It is hard to realise that these words were offered twenty years ago at one of our APIA Conferences, during which the Minister for Resources and Energy – or, as he named himself, the Minister for Pipes and Holes – Senator Gareth Evans confessed that in all his travels during his time as Minister he had seen little evidence of the pipelines which quietly and efficiently connect oil and gas resources with their markets. Being buried under sea beds and in the earth they really are the unseen but essential transport link in Australia’s energy network.

Let us all hope that they remain so.

In Australia there are 10,000 plus kilometres of major diameter high pressure oil and gas pipelines, with a significant number of kilometres in the planning and laying stages. This does not include the thousands of kilometres of major water pipelines servicing numerous cities and towns; some from local storage but many having their precious water pumped hundreds of kilometres from the source where a great number of these pipelines run above ground. Because of the high operating pressures, most pipelines would easily suffer damage from an explosion.

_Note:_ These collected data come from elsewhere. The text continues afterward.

PBEsol gives InAl4NAs4 in R3m a formation enthalpy of -0.30 eV per atom. PBEsol predicts that RuPtCu2Al2 in Fmm2 has a formation enthalpy of -0.10 eV per atom. MACE-MPA-0 (machine-learned potential) gives Hf2V3Co in R-3m a formation enthalpy of -0.16 eV per atom. PET-OMAD-S (machine-learned potential) predicts that KLiTlP in R3m has a formation enthalpy of -0.36 eV per atom. Measurements on CuAl (η2, C2/m) find a formation enthalpy of -39.9 kJ/mol, or -0.207 eV/atom. r2SCAN predicts that CuAl in Cmcm has a formation enthalpy of -0.18 eV per atom. mBEEF gives Mn2Rh5Cu in I4/mmm (remark: not the ground state; doubtful: it includes the strain energy of another functional's geometry) a formation enthalpy of -0.16 eV per atom. r2SCAN predicts that CoNi4Au3 in Cmmm has a formation enthalpy of 0.13 eV per atom. SCAN+rVV10 gives GeSi3 in P-4m2 a formation enthalpy of 0.01 eV per atom. PBEsol predicts that V3Ru2 in P4/mmm has a formation enthalpy of -0.26 eV per atom. PBEsol gives Hf2Co in I4/mcm a formation enthalpy of -0.31 eV per atom. PBEsol predicts that Ti3Pt4 in I4/mmm has a formation enthalpy of -0.82 eV per atom. SOGGA gives GeTi4S7Se3 in P3m1 (remark: doubtful: it includes the strain energy of another functional's geometry) a formation enthalpy of -1.06 eV per atom. PBEsol predicts that La3Cu2Ga2 in C2/m has a formation enthalpy of -0.37 eV per atom. PET-OMat-S (machine-learned potential) gives Ca4Se3 in R-3m a formation enthalpy of -1.68 eV per atom. r2SCAN+rVV10 predicts that VSnTeS2Se in Cm has a formation enthalpy of -0.57 eV per atom. PET-MAD-S 1.6 (machine-learned potential) predicts that WSi4C5 in P3m1 has a formation enthalpy of -0.11 eV per atom.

Calculated properties

hexagonal carborundum (space group #194) by r2SCANh => ε_∞ 7.61, lowest optical phonon frequency at Γ 150 1/cm, wavenumber of the highest vibrational mode at the Brillouin zone center with TO–LO splitting 908 1/cm; vs experiment: SiC (F-43m): electronic permittivity 6.52
tetragonal K2SnTe5 (space group #140) by r2SCAN => modulus of rigidity 11 GPa, modulus of elasticity in tension 27 GPa
tetragonal iron(III) arsenate (space group #109) by r2SCAN+U => mass per unit volume 5.47 g cm⁻³, energy above the lowest-energy combination of other phases 64 meV atom⁻¹; vs experiment: FeAsO4 (monoclinic, P21/c): density 4.32 g/cm³ (single crystal, specific gravity)
cubic Hf4CN3(100) surface (space group #221) by r2SCAN => surface energy γ 1.69 J/m²
cubic MgHg3Te4 (space group #215), temperature: 600, bands: hse06, carriers: holes, doping: 19 by strained cells' stresses (r2SCAN+rVV10) => longitudinal elastic stiffness given to AMSET 59 GPa
tetragonal Mo4ReSi3(411) surface (space group #140) by r2SCAN => work function Φ 4.49 eV
orthorhombic Li3Ta3OS2F12 (space group #63) by r2SCANh => calculated energy band gap 3.73 eV
monoclinic Cd2AsBr (space group #10) by r2SCAN+rVV10 => mean atomic volume 28.5 Å^3/atom
orthorhombic Sn2Ge3SiO12 (space group #35) by r2SCAN => formation enthalpy -1.95 eV per atom
orthorhombic Na2Ca(O2)2 (space group #71) by HSE06 => calculated energy band gap 3.85 eV
ScBeCF (space group R-3m) by rev-vdW-DF2 => mean atomic volume 10.5 Å^3/atom
scrutinyite (plumbic oxide) by r2SCAN+rVV10 => light transmittance τ_v of a layer of thickness 10 nm under daylight illumination 70 %, plasmonic FOM (−Re ε/Im ε) at 1550 nm 0.00, reflectance (1550 nm) 22 %, absolute reflectance anisotropy between polarizations at 1550 nm 3 points
rhombohedral HoCu3CrTi3O12 (space group #148) by r2SCAN+U => modulus of rigidity 124 GPa, modulus of elasticity in tension 316 GPa
trigonal Li3TlF6 (space group #159) by HSE06 => calculated energy band gap 5.21 eV
orthorhombic Nb3CN(013) surface (space group #70) by r2SCAN => surface energy γ 1.98 J/m²
trigonal Ho3N2 (space group #164) by r2SCAN => room-temperature resistivity 25.2 μΩ·cm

Location of the pipelines is relatively easy with most defined by markers. Others are easily located from plans available from local councils, gas authorities, town planning specifications or local enquiry.

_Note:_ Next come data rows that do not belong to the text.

Calculated properties

## AgCuBr2 (space group R3m), (11-20) surface, 6.3 Å film
GGA-PBE results
electron affinity: 3.89 eV

## LiSbSe2 (space group Cm), (010) surface, 8.6 Å film
GGA-PBE results
electron affinity: 4.52 eV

First-principles data

Task: estimate the ωB97M-V//r²SCAN+rVV10 result for the etch step (*O)3Si(OH) + HF(g) → (*O)2SiF(OH) + *OH (HF breaking the Si-O back bond, with a neighbouring group of the surface as the proton's relay) on silanol-terminated alpha-cristobalite SiO2 (101) surface, 4.9 OH nm⁻², all single silanols (cell area 1.63 nm²) (remark: r2SCAN+rVV10 missed its lab check on barriers; a lower path may exist).
Answer: intrinsic activation energy (relative to the adsorbed reactant) 2.17 eV, ΔE_TS (relative to the separated reactants) 1.54 eV and activation energy of the reverse reaction 1.30 eV

Q: What does ωB97M-V//r²SCAN+rVV10 give for the reaction GeH4(g) + Cl* → H* + GeH3Cl(g) (exchange with a surface group; the two bonds swap partners) at a surface Si atom on Si(001)-(2×1):Cl at an in-plane strain of −1.5% (surface supercell of 2.29 nm²) (remark: not checked against measurements)?
A: The activation barrier from the adsorbed state is 1.76 eV, the energy of the transition state above the separated reactants is 1.59 eV and the ΔE‡_rev (adsorbed products) is 1.41 eV.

HSE predicts that Cs2SiP2 in Ibam has a computed bandgap energy of 2.01 eV. r²SCAN predicts that a (11-20)-oriented surface of CoTcO3 in R3c has a specific surface energy of 1.59 J m⁻². r2SCAN+U gives Li5Fe3(PO4)4 in P21/c (remark: the magnetic order is undecided) a largest local moment of 4.03 μ_B, a saturation magnetization of 0.20 T and an E(lowest non-FM order) − E(FM) of -5 meV per magnetic atom. r2SCAN+rVV10 gives BiPtAlSe4 in I4/mcm a volumetric mass density of 7.16 g/cm^3, an energy above the convex hull of competing phases of 137 meV per atom and a cohesive energy of 3.83 eV/atom.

Computed values

According to HSEsol, Y2Co5P2 (space group P4/mmm, #123) has a calculated bandgap of 0.00 eV.

According to LDA, 4H-GeC (uniaxial strain ε = -1.5% along [0001]) has a m_h* (harmonic average over directions) of 0.424 m₀.

At the PBEsol level, Mn3Cu2IrSi6 (space group C2/m, #12) shows an elastic-constant Debye temperature T_D of 423.1 K.

According to HSE06, Sn4TeS7 (space group R3m, #160) (in the unit cell of Mo4TeS7) has a calculated bandgap of 0.00 eV.

According to r2SCAN+D3(BJ), C10H6Cl2N2S2 (space group P-1, #2) (pressure: 3 GPa) has a m_h* (harmonic average over directions) of 3.504 m₀.

According to HSE06+BSE, InAlCl6 (space group C2, #5) (uniaxial strain ε = +0.5% along [100]) has a binding energy of the lowest zero-momentum exciton of 1.295 eV, a spectral position of the lowest-energy bright exciton of 4.280 eV, an energy at which optical absorption first reaches 10 per micrometre of 4.232 eV, a reflectivity R(λ = 589 nm) of 10.07 % and an index of refraction n for 589 nm light of 1.930.

According to HISS, Sc4TiCd5 (space group P4/mmm, #123) has an electronic density of states near the Fermi level (within about 0.2 eV) of 0.466 states/eV per atom, a spin polarization ratio near the Fermi energy of -5.89 % and a maximum spin magnetic moment on a single atom of 1.248 μB.

According to MACE-MPA-0 (machine-learned potential), Hg6S3Se2Te (space group R3m, #160) has a heat of formation of -0.15 eV/atom.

DFT results

hexagonal RbMo3S3 (rubidium molybdenum sulfide) in P6_3/m was studied in G₀W₀@r²SCAN, where its electron IMFP at 5 eV (G0W0) equals 1.7 nm.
Calculated properties

When MgCd<sub>2</sub>Se<sub>2</sub>Te (space group P3m1, No. 156) is calculated with DFT (PBEsol), the ΔH<sub>f</sub> is -0.7 eV/atom.
When V2O5 (space group P-1) (+3% biaxial strain in the (100) plane) is calculated with PBE+D3(BJ), the strain-induced change in total energy is 17.17 meV per atom and the average in-plane normal stress (+ tensile, − compressive) is 7.202 GPa.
Calculated properties

DFT (PBEsol) run on Co3Cu (P-6m2) finished: magnetic moment per atom = 1.2 μB/atom
HISS run on AlFe2Hf (Fm-3m), -2% [110] uniaxial strain finished: magnetic moment per atom = 0.2 μB/atom
AM05 run on Co3Zr (Pm-3m), constrained to the ZrIr3 lattice finished: magnetic moment per atom = 0.7 μB/atom
rev-vdW-DF2 run on Mo2NbSe4Te2 (P-6m2), +1.6% [11-20] uniaxial strain finished: magnetic moment per atom = 0.0 μB/atom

In the past most wars have been fought on the basis of one country versus another country and it has been relatively easy to identify friend or foe. During World War II, in Australia any person of German, Italian or Japanese descent was promptly interned for the duration. It was the then confident belief of the Australian Government that all Australians would be true-blue to the nation’s cause. Any rare exception who acted adversely was labelled a traitor and charged with treason.
Times have changed drastically and while wars are still fought on a country versus country basis, wars are also now fought on the basis of ideology, transcending national boundaries.